*Exercise goal*
Below are lines of data, and only some are wanted. Please repeat exactly those from the line that has "bulk elastic modulus: 110 GPa" through the line that has "[DD-PBE0 on HSE06".
[Start of section]
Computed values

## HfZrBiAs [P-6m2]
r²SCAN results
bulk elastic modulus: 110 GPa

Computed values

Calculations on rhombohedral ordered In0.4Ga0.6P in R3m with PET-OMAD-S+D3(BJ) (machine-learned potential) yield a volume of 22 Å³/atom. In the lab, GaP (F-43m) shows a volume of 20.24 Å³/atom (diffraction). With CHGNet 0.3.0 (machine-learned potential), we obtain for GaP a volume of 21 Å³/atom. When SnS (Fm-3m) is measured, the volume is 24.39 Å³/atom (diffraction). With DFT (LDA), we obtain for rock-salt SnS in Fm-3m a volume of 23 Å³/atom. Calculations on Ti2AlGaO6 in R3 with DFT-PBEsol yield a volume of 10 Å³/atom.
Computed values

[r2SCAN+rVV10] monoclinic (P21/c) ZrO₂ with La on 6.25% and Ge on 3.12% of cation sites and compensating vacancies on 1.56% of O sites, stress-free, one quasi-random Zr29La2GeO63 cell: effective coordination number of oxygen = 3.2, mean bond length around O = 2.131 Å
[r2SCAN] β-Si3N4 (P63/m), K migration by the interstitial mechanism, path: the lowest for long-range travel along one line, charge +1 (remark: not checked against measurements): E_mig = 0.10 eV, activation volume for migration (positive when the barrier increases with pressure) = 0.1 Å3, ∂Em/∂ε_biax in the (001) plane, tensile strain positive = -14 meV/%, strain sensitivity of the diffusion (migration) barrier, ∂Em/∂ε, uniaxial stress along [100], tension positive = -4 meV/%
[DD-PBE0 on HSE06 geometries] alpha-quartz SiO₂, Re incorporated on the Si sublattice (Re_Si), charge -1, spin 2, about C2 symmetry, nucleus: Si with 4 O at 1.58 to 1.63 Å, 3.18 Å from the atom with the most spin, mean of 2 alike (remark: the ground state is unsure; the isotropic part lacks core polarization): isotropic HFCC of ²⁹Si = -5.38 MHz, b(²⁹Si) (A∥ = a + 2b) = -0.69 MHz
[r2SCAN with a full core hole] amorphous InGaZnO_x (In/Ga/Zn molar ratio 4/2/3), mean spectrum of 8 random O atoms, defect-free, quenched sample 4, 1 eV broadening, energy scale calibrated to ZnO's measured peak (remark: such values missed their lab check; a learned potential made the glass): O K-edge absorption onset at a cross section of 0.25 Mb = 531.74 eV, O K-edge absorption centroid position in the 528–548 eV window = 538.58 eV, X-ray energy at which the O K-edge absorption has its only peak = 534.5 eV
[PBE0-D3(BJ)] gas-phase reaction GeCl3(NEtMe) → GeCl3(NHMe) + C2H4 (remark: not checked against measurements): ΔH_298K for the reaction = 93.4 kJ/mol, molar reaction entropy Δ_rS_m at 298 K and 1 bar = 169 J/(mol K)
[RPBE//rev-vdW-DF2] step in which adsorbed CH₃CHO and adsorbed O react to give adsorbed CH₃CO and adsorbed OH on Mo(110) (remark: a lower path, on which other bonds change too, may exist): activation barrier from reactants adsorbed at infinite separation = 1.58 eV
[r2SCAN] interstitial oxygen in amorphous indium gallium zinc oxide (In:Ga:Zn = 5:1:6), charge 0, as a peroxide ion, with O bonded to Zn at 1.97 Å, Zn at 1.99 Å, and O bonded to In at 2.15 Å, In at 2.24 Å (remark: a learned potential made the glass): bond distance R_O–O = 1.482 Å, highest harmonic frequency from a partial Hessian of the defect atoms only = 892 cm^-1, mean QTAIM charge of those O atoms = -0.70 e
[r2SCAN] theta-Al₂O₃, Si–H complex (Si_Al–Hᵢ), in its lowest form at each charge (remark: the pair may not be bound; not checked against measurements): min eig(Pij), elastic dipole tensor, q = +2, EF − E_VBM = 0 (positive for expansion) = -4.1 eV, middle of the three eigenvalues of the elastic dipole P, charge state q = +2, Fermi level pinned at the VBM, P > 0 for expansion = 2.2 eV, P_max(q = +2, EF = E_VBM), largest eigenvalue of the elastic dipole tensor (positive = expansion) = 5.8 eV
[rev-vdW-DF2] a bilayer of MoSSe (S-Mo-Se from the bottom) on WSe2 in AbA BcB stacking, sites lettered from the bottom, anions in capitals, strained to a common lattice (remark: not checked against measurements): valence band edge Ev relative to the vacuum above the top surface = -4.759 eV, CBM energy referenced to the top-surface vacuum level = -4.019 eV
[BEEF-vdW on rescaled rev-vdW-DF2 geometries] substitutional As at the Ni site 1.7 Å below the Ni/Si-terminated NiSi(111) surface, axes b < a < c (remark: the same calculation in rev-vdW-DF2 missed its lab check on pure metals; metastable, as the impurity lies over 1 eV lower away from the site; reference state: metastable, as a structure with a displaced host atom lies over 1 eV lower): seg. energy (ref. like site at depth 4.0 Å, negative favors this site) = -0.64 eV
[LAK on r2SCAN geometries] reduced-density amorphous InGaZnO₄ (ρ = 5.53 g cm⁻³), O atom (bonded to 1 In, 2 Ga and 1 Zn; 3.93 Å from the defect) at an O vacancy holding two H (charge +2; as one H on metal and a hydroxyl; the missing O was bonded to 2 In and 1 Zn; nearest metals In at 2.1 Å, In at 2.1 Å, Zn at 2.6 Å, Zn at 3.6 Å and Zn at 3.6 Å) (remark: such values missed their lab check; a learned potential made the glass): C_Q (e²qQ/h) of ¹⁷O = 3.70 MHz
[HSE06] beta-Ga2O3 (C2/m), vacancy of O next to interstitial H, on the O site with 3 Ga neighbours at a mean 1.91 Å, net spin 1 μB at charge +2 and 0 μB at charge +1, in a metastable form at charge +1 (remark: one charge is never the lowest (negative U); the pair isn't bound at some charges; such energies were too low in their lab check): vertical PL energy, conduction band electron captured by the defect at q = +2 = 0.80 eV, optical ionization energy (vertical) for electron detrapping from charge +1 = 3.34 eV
[End of section]
[Start of section]
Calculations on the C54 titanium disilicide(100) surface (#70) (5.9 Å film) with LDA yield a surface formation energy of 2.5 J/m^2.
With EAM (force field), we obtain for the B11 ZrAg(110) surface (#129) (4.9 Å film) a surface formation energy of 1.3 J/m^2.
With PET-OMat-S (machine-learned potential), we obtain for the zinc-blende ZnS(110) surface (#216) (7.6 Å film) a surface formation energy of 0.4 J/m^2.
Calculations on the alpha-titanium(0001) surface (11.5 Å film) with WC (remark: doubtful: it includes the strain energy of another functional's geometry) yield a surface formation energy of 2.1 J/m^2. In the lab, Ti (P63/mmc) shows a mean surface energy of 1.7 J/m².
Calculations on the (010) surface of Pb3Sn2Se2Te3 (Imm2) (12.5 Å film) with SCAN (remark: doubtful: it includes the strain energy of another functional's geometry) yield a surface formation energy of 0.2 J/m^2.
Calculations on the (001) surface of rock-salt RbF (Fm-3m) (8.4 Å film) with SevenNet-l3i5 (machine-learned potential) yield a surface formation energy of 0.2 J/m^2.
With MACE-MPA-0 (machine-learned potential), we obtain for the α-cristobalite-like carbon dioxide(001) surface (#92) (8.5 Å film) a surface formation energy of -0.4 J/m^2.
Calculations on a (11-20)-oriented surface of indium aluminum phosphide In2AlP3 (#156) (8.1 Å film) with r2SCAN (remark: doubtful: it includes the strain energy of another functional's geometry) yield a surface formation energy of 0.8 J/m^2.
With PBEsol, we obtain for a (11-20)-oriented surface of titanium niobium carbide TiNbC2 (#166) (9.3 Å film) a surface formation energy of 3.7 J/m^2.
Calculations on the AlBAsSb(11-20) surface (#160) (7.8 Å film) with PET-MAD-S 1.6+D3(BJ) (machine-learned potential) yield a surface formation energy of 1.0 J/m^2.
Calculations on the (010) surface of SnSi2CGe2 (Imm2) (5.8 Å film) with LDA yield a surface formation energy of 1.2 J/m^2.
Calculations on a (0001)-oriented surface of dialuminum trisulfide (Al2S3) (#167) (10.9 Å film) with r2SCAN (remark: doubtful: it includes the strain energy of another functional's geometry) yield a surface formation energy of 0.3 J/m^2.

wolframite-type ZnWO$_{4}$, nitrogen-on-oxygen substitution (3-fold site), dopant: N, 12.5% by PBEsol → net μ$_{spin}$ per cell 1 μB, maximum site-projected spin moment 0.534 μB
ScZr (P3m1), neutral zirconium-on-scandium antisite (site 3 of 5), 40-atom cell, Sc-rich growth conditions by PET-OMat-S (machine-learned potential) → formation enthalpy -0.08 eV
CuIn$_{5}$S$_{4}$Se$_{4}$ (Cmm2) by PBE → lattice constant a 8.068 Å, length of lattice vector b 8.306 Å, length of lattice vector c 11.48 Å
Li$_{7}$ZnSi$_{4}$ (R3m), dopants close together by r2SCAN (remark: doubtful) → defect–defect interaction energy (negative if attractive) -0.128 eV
[End of section]
*Solution to this problem*
bulk elastic modulus: 110 GPa

Computed values

Calculations on rhombohedral ordered In0.4Ga0.6P in R3m with PET-OMAD-S+D3(BJ) (machine-learned potential) yield a volume of 22 Å³/atom. In the lab, GaP (F-43m) shows a volume of 20.24 Å³/atom (diffraction). With CHGNet 0.3.0 (machine-learned potential), we obtain for GaP a volume of 21 Å³/atom. When SnS (Fm-3m) is measured, the volume is 24.39 Å³/atom (diffraction). With DFT (LDA), we obtain for rock-salt SnS in Fm-3m a volume of 23 Å³/atom. Calculations on Ti2AlGaO6 in R3 with DFT-PBEsol yield a volume of 10 Å³/atom.
Computed values

[r2SCAN+rVV10] monoclinic (P21/c) ZrO₂ with La on 6.25% and Ge on 3.12% of cation sites and compensating vacancies on 1.56% of O sites, stress-free, one quasi-random Zr29La2GeO63 cell: effective coordination number of oxygen = 3.2, mean bond length around O = 2.131 Å
[r2SCAN] β-Si3N4 (P63/m), K migration by the interstitial mechanism, path: the lowest for long-range travel along one line, charge +1 (remark: not checked against measurements): E_mig = 0.10 eV, activation volume for migration (positive when the barrier increases with pressure) = 0.1 Å3, ∂Em/∂ε_biax in the (001) plane, tensile strain positive = -14 meV/%, strain sensitivity of the diffusion (migration) barrier, ∂Em/∂ε, uniaxial stress along [100], tension positive = -4 meV/%
[DD-PBE0 on HSE06 geometries] alpha-quartz SiO₂, Re incorporated on the Si sublattice (Re_Si), charge -1, spin 2, about C2 symmetry, nucleus: Si with 4 O at 1.58 to 1.63 Å, 3.18 Å from the atom with the most spin, mean of 2 alike (remark: the ground state is unsure; the isotropic part lacks core polarization): isotropic HFCC of ²⁹Si = -5.38 MHz, b(²⁹Si) (A∥ = a + 2b) = -0.69 MHz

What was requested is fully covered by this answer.